3. If Detroit Auto Show organizers don’t take the first two steps, there is no hope whatsoever of this show ascending to the top tier of auto shows again. Right now the top tier consists of Frankfurt/Paris (conducted on alternate years, still the most important two shows on the calendar), Los Angeles (because of the importance of the vast California market), Geneva (small, but high-quality reveals and intros) and New York (in the media center of the U.S.). CES isn’t an auto show but it has decimated the Detroit show because of its position on the calendar. Chicago is a retail show, a place where consumers actually look over the vehicles they’re thinking of buying. So, where does that leave Detroit? How about floundering and gasping for air? Detroit isn’t important enough to be considered an “international” show anymore; in fact it has taken a giant step backwards to being a regional show for U.S.-based automakers again. No one wants to hear this, but it’s the reality that has unfolded over the last half-dozen years and to pretend otherwise is to function with a level of delusion that is simply not healthy for anyone.
4. And then there’s the notion that auto shows in general have outlived their usefulness. This isn’t an illusion. It’s not just Detroit that has lost its luster and lost manufacturers, other major shows have experienced some of this too. Global manufacturers have grown tired of the costs associated with mounting a proper effort because those costs have multiplied exponentially over the last decade, and they’re realizing that there are more creative ways of getting their message out to consumers. (I still believe in auto shows as a place where people can actually see, feel and touch the vehicles in question, and you only have to spend a few hours at the public days of a show to be reminded of this. And I hope that never goes away.)
The 2018 version of the Detroit Auto Show was a lackluster exercise almost completely devoid of excitement. A lot of people attributed that to the fact that there were not enough concept cars from the manufacturers and that made for a dull show. There is some truth to that. People go to movies for the escapism and entertainment. Similarly, when people go to auto shows – even those people connected to the various car companies and suppliers here who are beyond jaded – they like to kick the tires of the vehicles they could buy or dream to buy of course, but they also like to see creativity and blue-sky stuff. That was decidedly lacking in Detroit and it hurt the show tremendously.

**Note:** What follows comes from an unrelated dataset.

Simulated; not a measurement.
{"formula": "Y10Si6B", "space_group": "P-31m", "property": "plasma frequency and Fermi velocity", "method": {"name": "r²SCAN", "program": "The DFT code and BoltzTraP2 26.3.1", "known_error": "In our tests on 28 metals, its plasma frequencies missed the measured ones by 13% in the median and were mostly too high, most of all in the magnets Fe and FeSn, at 1.7 and 2.6 times the measured."}, "notes": ["BoltzTraP2 interpolated the bands from 500 irreducible k-points. The sums over the Fermi surface are at 300 K, without spin–orbit coupling. The plasma frequency is Drude's, unscreened. All electrons are taken to have one mean free path λ, which isn't calculated. Correlations that make electrons heavier are left out.", "These are the figures of the magnetic order that is given, and can change much with that order."], "caution": "The crystal's structure or ground state is in some doubt; see the notes after the results.", "structure": {"cell": {"a": 8.513, "c": 6.448}, "sites": [["Y", "2c", "1/3", "2/3", 0], ["Y", "2d", "1/3", "2/3", 0.5], ["Y", "6k", 0.2433, 0, 0.2314], ["Si", "6k", 0.3957, 0, 0.7527], ["B", "1a", 0, 0, 0]], "relaxed_in": "r²SCAN", "starting_structure": "a calculated one from the Materials Project"}, "values": {"plasma_frequency_eV": 1.41, "rms_fermi_velocity_1e5_m_per_s": 1.97, "resistivity_times_mean_free_path_1e-16_ohm_m2": 54.6, "lowest_plasma_frequency_eV": 1.19, "highest_plasma_frequency_eV": 1.78, "resistivity_times_mean_free_path_along_best_axis_1e-16_ohm_m2": 35.7, "resistivity_times_mean_free_path_along_worst_axis_1e-16_ohm_m2": 74.2, "spin_polarisation_of_current_percent": 36}, "ground_state": {"method": "r²SCAN", "program": "dft", "energy_above_hull_meV_per_atom": 65, "magnetic_order": "ferromagnetic", "kind_of_order_is_decided_in_this_method": false}, "notes_on_the_results": {"notes": ["The plasma frequency is 1.19 eV in the ab plane and 1.78 along c, with a root mean square of 1.41.", "The resistivity times λ is 74.2 × 10⁻¹⁶ Ω m² in the ab plane and 35.7 along c, with a harmonic mean of 54.6.", "The mean plasma frequency is 1.16 eV for the majority spin and 0.80 eV for the minority spin, which add in squares. In these sums the two spins have 0.29 and 0.18 states per eV and atom, with root-mean-square velocities of 2.06 and 1.81 × 10⁵ m/s. With one relaxation time, the current's spin polarisation is 36%, in favour of the majority spin.", "The remaining notes are on the crystal's structure and ground state.", "The magnetic order is undecided, since no order with opposed spins was tried. DFT often gives a metal weak moments that the real one lacks, so this one's may not be real."]}, "run_times": {"this_property": ["r²SCAN single point with band energies, 7 runs (17 atoms, 288 k-points, spin-polarised): from 44 s (bands at 37 k-points) to 80 s (bands at 500 k-points) on 16 vCPUs (AMD EPYC), summing to 7.5 min.", "BoltzTraP2, band interpolation and Boltzmann transport, 4 runs (17 atoms, 15 bands): from 4 s (37 irreducible k-points) to 6 s (500 irreducible k-points) on 4 vCPUs (AMD EPYC), summing to 19 s.", "Together these used 2.0 vCPU-hours."]}}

I realize this will be a highly unpopular column around these parts (gee, there’s something new –WG), because if we go by what those in the local media have reported the 2018 Detroit Auto Show was another grand slam home run and runaway success. But this kind of “homerism” by the media is just kicking the can down the road.
I will assure you that if the Detroit show organizers continue on their merry way – which is to do more of exactly the same – the show will become exactly what it started out to be, a localized show for the people in the industry and the local dealers.
Maybe that would suit some just fine, but not me. It’s not befitting of the Motor Capital of the World and it’s not representative of the talent and creativity that lives and works here.
The Detroit Auto Show as we know it is dead, long live the new Detroit Auto Show.
And that’s the High-Octane Truth for this week.